The Institute has set up Design Studio with latest digital equipment’s wherein 561 Carpet and 107 Kani Shawl Designs in the digital form were developed with the application of Carpet Design Software. IICT generated revenue of Rs 13.17 Lacs from the industry while providing these on nominal charges.

Manzoor says, in old days traditional carpet weaving was very hectic job to do, it was time consuming. But now the techniques which are used to make carpets have changed the scenario, without changing the traditional tinge with the help of new technology. Softwares that are used to design carpet are making crafts person work easy.

When he completed his training from the department, he found out that IICT is looking for a trainer. He applied. He was asked a few questions relating to the craft, from where he got through and then he was selected as a trainee at IITC.

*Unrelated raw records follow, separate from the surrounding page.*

Machine-learning estimates for materials that may not exist (not first-principles results).

Task: estimate the ML-r2SCAN+rVV10 with HSE06 band edges result for the TaN(10-11) [P-62m]/Lu2O3(100) interface (remark: this method failed a lab check).
Answer: barrier height ΦBp 3.76 eV

Task: estimate the ML-r2SCAN+U and PBEsol+U result for MgCo3Se4 (P-43m, No. 215).
Answer: optical birefringence 0.012

Q: What does ML-DFT (r2SCAN) give for Ca3Pt4Ge7 (C2/m)?
A: The ε2 at 0.75 eV excluding the intraband (Drude) term is 53.

Task: estimate the ML-DFT (r2SCAN) result for FeVSr4O8 (Cmmm, No. 65).
Answer: hole Fröhlich coupling constant 4.1

Q: What does ML-r2SCAN+rVV10 give for PuLi2Na2Se4 (C2/m, No. 12)?
A: The estimated minimum direct energy gap is 0.69 eV.

Task: estimate the ML-r2SCAN+U result for MnNiAlCl6 (P-31c).
Answer: logarithmic volume derivative of the magnetic moment 0.07

Task: estimate the ML-DFT (r2SCAN) result for MgTiLa6 (P4/mmm, No. 123).
Answer: longitudinal wave velocity 3.04 km/s

Task: estimate the ML-DFT (r2SCAN) result for Ga2PdLa8 (C2/m, No. 12).
Answer: maximum Drude plasma frequency 2.41 eV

However, another important move was Geographical Indication Act, GI mark, a certification, which helps in brand building. Certification, in ISO literature, is referred to as ‘Conformity Assessment System’. It helps the producer to acquire a stamp of authentication from a particular institution. In India, the institution is in Chennai. The GI Act registers geographically specific handicrafts and acknowledges that a handicraft is unique and belongs to a particular area.

The GI mark is owned by the practitioners, so a group of artisans have formed a registered society named as ‘Tahafuz.’ of which Kashmir Handmade Pashmina Promotion Trust (KHPPT) is a part. So far the members of this society are ‘registered proprietors’ of the GI mark.

Theoretically, getting registered under GI act is suggested to be the best plan in place to standardize Kashmir handicraft.

Under GI, the right to marketing the concerned product is tied to a definite geographical territory and the manufactured goods should be produced or processed or prepared in that territory.

The GI status provides legal protection and facilitates action in case of infringement. GIs are covered as an element of Intellectual Property Rights (IPRs).

Besides, pashmina and walnut woodcarving, the other five products which have got the GI cover are – Sozni-embroidery, Kani-shawl, Papier-mâché, Khatamband and Kashmiri Carpets.